> Extract provided:
Even the most diehard fan will find it tough to locate a silver lining in this one. This was a giveaway. Rodney (1-6) walked four batters in the inning, including Jed Lowrie with the bases loaded on four pitches.
“You have that thought in the back of your head,” catcher Mike Zunino acknowledged, “that they didn’t quite beat you. You hate to lose a game that way, but you’ve just got to go back and play (on Sunday).”
The loss dropped the Mariners out of postseason position. They now trail Kansas City by one game for the American League’s second wild-card spot. They are 1 1/2 games behind the A’s for the top wild-card berth.
“You can’t put your head down because of one game,” said Robinson Cano, whose leadoff homer in the seventh inning against Oakland starter Sonny Gray erased a 2-1 deficit.
“What I know now more than ever is we’ve got a great team. We didn’t come this far by mistake. We’re here because we’ve got the talent. You’ve just got to stay together and be ready for (Sunday).”
Luke Gregerson (5-4) got the victory for pitching a scoreless ninth inning after replacing Gray. Sean Doolittle got his 21st save by protecting the lead in the 10th inning.
“At the end of the day, as an offense, we need to put ourselves in better position,” third baseman Kyle Seager said. “We shouldn’t even be in that situation. We want (Rodney) late in the game with a lead.”
The Mariners turned to Rodney, who leads the majors with 45 saves, in a tie game to start the 10th inning. And, boy, it went bad quickly; he issued a leadoff walk to Coco Crisp after jumping ahead 0-2 in the count.

> Work item:
Check each statement against the report on the Mariners' loss, answering yes if it agrees and no if it does not, and quote the deciding words exactly: (a) Sean Doolittle was credited with the victory. (b) Robinson Cano hit a homer in the seventh inning. (c) After the loss, the Mariners are two games behind Kansas City for the second wild-card spot.

> Supplied records:
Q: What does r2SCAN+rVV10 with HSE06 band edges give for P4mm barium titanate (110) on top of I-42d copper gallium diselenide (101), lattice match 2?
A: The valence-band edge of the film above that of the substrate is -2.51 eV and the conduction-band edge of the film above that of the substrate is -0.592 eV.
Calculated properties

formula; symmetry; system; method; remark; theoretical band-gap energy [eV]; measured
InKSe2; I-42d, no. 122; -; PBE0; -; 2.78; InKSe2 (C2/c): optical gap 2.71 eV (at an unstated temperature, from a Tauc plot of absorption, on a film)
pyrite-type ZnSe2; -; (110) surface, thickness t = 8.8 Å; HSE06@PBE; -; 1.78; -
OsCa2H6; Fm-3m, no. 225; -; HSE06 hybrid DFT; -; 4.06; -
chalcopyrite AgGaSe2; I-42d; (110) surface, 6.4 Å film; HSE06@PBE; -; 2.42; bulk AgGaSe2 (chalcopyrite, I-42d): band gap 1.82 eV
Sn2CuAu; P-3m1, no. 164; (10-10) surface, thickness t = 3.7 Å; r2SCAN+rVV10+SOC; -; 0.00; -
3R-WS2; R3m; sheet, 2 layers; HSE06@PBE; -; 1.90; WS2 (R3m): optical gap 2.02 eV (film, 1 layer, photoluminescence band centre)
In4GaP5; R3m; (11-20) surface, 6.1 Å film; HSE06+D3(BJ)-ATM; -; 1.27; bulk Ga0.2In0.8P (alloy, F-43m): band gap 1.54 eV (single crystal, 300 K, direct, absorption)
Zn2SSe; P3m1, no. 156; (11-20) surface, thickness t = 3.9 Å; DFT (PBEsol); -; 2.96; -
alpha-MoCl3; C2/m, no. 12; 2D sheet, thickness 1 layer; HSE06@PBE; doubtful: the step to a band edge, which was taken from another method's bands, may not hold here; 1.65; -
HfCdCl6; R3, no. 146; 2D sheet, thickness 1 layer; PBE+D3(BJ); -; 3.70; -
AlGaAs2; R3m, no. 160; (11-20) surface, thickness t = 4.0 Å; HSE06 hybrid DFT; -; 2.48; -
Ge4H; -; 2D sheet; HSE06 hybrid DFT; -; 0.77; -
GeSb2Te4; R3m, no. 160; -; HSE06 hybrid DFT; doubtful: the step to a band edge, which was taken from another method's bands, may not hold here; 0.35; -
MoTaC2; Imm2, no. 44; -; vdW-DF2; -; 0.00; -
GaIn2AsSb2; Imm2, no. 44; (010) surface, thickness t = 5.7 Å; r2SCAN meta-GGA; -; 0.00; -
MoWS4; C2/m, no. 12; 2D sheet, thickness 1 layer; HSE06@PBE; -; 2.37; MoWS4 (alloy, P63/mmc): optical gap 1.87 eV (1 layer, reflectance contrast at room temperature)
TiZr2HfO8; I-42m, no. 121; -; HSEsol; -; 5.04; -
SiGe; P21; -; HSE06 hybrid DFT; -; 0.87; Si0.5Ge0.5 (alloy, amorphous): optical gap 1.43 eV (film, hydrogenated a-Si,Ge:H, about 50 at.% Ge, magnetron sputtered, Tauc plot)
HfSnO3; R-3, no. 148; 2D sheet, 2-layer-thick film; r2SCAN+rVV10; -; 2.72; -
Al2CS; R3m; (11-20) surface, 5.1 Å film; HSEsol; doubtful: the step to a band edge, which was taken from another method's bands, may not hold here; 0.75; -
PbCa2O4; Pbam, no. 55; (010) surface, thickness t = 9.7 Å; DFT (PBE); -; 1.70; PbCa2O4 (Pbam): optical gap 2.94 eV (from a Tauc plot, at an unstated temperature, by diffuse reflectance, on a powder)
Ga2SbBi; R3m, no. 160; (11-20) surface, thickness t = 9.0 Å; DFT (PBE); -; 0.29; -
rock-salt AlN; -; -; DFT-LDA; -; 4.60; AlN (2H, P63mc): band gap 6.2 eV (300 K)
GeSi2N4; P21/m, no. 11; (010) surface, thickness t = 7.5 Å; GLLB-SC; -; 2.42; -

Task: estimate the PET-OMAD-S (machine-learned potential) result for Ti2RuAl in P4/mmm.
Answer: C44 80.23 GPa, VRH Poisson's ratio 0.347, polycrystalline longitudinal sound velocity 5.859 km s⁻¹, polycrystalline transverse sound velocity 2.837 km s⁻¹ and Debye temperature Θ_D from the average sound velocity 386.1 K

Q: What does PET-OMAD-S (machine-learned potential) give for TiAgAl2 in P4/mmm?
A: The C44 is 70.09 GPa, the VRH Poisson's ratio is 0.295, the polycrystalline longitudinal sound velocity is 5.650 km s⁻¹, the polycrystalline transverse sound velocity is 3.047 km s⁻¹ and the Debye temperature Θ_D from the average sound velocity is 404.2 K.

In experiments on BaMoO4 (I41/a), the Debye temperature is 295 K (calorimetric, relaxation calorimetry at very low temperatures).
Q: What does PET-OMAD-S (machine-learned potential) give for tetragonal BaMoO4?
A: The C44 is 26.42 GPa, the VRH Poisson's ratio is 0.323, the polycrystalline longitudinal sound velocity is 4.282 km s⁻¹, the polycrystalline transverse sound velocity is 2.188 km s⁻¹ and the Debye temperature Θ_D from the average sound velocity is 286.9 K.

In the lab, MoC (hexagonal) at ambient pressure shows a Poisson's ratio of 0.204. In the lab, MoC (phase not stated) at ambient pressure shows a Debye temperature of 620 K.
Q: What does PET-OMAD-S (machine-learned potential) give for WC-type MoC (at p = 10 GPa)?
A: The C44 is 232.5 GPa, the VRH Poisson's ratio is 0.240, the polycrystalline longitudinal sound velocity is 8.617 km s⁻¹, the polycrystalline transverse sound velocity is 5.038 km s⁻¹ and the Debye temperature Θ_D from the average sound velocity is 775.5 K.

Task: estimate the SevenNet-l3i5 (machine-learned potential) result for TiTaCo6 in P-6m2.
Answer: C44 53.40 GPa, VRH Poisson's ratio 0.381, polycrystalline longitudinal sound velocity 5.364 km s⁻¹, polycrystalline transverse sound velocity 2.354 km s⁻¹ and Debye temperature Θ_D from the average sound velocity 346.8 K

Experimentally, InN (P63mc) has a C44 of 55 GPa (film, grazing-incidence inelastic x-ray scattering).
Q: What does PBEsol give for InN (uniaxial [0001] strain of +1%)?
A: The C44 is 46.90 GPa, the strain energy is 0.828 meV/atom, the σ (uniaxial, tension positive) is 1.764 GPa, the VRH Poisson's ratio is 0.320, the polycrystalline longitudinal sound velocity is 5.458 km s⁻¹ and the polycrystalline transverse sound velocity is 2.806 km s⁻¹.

> Exercise answer:
(a) No: "Luke Gregerson (5-4) got the victory". (b) Yes: "Robinson Cano, whose leadoff homer in the seventh inning". (c) No: "They now trail Kansas City by one game for the American League’s second wild-card spot."